> _Task requirements_:
Answer these questions using the passage on autolysis below.
1. During which two stages does oxidation happen?
2. Above how many years of lees ageing does the flavor profile plateau?
3. At what temperature do the Champagne cellars in Reims and Épernay run?

> _Page extract_:
========================================

What autolysis is not
Autolysis is frequently confused with oxidation. Both produce bread and hazelnut notes, but via different routes. Autolysis is yeast-driven and happens without oxygen, sealed under the crown cap. The wine stays pale and structured. Oxidation is oxygen-driven and happens during oak ageing or after dégorgement; the wine darkens and the acidity rounds off.
A second misconception: more autolysis is not automatically better. Above twelve to fifteen years of lees ageing the flavour profile plateaus. The wine remains viable but no longer gains complexity. Bollinger R.D. sits in that window deliberately; the house does not release regular bottlings beyond it.
The role of cellar temperature
Autolysis accelerates at higher temperatures and slows in the cold. Champagne cellars in Reims and Épernay run at 10 to 12°C, partly for this reason (originally a function of the crayères chalk, now also climate-controlled). At that temperature autolysis runs slowly enough to give homogeneous flavour development over years, fast enough to build recognisable brioche aromatics within five to ten years.

========================================

> _Information_:
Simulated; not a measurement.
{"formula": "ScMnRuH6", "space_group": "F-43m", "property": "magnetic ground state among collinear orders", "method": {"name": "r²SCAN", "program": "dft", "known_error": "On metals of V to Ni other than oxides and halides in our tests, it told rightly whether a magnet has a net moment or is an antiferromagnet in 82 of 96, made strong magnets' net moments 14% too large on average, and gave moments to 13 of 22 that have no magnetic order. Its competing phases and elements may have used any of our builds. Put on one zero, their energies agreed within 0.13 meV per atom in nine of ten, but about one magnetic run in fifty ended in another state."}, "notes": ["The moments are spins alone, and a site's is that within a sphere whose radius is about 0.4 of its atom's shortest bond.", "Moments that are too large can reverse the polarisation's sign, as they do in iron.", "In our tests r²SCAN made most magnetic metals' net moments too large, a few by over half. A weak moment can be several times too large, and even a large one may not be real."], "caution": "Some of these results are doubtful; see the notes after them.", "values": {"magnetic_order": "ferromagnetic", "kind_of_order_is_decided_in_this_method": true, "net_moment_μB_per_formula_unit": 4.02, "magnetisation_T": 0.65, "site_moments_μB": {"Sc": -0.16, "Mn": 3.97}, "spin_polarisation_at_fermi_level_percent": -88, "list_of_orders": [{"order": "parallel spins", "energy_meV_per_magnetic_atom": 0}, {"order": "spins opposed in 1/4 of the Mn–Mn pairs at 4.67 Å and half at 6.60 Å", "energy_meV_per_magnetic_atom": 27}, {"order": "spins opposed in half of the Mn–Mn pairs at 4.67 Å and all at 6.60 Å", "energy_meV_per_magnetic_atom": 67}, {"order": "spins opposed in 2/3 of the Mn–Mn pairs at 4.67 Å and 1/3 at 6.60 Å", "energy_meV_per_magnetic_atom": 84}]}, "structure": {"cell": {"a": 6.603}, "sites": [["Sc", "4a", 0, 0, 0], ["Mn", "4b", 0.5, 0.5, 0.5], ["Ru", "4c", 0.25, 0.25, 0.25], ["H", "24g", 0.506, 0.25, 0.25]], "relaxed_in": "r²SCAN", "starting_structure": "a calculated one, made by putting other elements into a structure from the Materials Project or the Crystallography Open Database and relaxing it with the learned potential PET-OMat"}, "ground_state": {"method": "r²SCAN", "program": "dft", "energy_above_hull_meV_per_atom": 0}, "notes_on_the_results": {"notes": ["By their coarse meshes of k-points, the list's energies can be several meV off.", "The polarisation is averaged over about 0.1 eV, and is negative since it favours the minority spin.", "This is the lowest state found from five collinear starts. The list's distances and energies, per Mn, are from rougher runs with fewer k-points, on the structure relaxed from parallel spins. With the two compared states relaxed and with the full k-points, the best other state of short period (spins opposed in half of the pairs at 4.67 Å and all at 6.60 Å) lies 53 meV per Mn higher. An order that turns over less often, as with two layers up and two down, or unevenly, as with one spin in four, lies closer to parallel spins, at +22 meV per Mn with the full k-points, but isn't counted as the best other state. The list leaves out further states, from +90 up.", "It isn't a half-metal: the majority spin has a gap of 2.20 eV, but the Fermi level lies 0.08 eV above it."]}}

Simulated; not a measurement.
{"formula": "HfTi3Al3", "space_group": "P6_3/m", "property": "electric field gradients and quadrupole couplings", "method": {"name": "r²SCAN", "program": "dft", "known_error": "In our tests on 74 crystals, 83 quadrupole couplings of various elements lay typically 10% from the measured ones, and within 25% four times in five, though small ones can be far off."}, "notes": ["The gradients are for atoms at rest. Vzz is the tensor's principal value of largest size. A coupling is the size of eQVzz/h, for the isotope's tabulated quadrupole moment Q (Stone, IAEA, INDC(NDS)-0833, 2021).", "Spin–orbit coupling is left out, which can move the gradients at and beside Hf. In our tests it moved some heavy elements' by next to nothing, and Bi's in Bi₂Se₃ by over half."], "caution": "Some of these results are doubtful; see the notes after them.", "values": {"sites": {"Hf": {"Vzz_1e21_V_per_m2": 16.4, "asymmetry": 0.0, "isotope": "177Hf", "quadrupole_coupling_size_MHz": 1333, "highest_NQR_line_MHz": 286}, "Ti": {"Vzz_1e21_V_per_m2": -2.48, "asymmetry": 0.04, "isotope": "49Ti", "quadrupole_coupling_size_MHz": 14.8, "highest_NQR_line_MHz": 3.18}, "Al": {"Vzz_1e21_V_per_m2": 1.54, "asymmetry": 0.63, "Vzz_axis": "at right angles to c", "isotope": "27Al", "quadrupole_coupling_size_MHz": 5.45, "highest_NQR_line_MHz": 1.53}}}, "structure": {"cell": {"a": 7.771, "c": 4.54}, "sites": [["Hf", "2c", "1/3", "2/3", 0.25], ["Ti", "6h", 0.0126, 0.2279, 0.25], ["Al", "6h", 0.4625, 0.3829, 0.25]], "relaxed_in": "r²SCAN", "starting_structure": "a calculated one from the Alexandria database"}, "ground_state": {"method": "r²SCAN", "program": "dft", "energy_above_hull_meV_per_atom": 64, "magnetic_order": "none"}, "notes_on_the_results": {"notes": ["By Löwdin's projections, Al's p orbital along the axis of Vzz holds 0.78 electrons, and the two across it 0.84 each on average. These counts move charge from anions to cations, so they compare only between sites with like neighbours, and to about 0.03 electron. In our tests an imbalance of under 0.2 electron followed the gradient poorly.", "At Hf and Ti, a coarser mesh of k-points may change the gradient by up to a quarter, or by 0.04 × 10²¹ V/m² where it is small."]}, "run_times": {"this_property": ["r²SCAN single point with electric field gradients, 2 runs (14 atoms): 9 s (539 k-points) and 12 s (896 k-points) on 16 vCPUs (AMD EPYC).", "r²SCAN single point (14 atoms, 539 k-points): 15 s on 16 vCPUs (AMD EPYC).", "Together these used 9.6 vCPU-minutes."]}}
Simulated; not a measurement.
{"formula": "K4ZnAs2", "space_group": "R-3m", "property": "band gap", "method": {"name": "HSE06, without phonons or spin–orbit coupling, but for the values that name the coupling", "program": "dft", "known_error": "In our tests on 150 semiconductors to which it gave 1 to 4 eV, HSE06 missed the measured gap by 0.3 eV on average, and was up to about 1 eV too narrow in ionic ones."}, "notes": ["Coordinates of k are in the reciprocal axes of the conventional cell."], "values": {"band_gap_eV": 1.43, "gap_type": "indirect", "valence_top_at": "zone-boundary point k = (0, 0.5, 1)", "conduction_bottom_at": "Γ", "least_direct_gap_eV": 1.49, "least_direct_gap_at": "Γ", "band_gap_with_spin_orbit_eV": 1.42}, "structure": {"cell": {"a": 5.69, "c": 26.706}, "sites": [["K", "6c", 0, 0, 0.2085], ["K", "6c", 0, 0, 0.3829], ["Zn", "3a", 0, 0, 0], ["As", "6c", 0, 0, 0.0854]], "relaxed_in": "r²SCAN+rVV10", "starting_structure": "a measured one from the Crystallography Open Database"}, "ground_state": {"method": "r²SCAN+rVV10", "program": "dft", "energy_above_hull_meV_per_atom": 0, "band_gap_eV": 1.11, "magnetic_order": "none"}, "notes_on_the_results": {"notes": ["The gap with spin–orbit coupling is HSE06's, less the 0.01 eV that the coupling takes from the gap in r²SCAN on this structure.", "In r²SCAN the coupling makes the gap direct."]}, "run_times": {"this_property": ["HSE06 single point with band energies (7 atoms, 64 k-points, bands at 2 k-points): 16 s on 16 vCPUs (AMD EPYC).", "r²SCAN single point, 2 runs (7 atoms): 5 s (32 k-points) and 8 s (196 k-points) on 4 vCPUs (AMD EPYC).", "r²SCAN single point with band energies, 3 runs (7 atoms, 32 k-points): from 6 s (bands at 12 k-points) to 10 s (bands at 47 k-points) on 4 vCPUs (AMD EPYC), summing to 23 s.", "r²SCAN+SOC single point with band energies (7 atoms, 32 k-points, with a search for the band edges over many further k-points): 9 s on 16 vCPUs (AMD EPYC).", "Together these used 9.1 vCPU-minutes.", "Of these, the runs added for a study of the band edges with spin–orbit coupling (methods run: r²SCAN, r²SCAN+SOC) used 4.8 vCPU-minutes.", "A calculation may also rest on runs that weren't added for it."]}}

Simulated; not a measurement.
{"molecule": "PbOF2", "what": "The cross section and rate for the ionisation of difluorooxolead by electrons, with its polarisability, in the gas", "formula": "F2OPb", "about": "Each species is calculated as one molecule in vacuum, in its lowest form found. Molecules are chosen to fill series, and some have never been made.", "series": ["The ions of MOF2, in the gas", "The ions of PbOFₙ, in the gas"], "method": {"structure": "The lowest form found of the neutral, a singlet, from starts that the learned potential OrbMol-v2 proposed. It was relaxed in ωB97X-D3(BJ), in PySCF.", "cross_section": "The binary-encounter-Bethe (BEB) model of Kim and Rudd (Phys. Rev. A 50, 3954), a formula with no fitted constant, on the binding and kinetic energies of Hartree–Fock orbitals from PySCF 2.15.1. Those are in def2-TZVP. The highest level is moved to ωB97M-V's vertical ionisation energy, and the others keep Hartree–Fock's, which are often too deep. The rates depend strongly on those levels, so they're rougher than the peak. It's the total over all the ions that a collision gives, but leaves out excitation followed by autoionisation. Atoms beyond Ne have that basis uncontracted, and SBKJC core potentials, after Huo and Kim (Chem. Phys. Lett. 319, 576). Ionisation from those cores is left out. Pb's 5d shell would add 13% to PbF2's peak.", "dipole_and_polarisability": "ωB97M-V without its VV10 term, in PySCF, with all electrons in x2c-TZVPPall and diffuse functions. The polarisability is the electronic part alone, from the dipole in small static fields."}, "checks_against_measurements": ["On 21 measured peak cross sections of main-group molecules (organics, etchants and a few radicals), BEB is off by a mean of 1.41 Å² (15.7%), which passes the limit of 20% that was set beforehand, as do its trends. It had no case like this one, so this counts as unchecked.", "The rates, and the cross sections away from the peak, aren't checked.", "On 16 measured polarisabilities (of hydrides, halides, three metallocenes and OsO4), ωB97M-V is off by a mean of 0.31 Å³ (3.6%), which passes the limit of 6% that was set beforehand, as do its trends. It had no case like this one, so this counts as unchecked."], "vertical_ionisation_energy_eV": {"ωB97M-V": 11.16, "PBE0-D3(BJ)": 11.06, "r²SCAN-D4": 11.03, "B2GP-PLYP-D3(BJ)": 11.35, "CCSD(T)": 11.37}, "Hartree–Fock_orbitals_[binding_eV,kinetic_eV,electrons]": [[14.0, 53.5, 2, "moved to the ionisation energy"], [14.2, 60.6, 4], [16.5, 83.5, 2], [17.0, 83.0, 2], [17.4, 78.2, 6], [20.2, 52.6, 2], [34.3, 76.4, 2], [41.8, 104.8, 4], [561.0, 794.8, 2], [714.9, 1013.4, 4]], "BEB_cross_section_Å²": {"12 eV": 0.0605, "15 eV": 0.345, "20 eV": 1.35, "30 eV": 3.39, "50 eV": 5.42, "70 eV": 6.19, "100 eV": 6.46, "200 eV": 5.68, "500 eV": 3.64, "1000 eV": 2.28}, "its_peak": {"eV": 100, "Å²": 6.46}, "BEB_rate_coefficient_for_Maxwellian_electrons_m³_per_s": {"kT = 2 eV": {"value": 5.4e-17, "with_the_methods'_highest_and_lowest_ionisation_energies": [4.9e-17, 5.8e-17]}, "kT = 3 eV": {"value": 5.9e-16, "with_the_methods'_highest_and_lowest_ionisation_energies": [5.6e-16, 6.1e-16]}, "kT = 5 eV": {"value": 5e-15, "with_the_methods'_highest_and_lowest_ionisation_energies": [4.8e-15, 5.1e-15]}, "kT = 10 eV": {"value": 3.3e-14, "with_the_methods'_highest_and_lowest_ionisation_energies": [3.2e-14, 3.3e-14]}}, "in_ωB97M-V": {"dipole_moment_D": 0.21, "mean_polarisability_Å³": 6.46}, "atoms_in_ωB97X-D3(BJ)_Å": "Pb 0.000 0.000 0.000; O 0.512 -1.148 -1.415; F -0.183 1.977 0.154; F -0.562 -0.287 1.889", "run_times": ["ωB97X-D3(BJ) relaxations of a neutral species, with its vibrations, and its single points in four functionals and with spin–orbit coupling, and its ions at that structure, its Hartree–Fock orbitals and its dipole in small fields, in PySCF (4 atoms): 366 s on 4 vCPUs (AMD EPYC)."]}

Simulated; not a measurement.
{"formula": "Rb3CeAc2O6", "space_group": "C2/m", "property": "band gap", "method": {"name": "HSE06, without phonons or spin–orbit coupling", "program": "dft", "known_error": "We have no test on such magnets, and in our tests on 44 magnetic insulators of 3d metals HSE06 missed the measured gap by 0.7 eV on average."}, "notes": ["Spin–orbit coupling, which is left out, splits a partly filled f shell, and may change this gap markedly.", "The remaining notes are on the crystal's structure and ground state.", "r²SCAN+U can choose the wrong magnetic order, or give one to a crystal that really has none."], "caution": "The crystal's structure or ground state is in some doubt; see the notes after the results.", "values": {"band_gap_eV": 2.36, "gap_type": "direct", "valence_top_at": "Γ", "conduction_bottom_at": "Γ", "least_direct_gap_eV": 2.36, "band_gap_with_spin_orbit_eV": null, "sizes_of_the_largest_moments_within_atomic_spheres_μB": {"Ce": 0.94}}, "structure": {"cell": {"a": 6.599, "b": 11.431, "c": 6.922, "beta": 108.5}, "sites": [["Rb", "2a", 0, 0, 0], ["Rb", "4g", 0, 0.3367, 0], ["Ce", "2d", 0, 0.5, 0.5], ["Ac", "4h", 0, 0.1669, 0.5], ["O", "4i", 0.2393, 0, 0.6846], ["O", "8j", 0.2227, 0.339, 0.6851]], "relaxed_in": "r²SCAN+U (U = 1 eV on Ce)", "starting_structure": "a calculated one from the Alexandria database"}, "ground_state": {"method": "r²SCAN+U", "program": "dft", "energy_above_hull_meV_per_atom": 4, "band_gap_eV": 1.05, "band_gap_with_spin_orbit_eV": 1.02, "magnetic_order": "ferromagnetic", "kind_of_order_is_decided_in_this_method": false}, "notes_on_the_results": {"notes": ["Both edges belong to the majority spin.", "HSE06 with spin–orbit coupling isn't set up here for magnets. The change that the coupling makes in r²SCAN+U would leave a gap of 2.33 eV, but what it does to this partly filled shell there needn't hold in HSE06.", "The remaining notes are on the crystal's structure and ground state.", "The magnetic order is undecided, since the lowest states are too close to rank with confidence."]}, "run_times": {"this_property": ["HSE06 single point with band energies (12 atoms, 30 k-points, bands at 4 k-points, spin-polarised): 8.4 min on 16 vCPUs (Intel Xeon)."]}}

========================================

> _Your solution_:
1. During oak ageing or after dégorgement.
2. Twelve to fifteen years.
3. 10 to 12°C.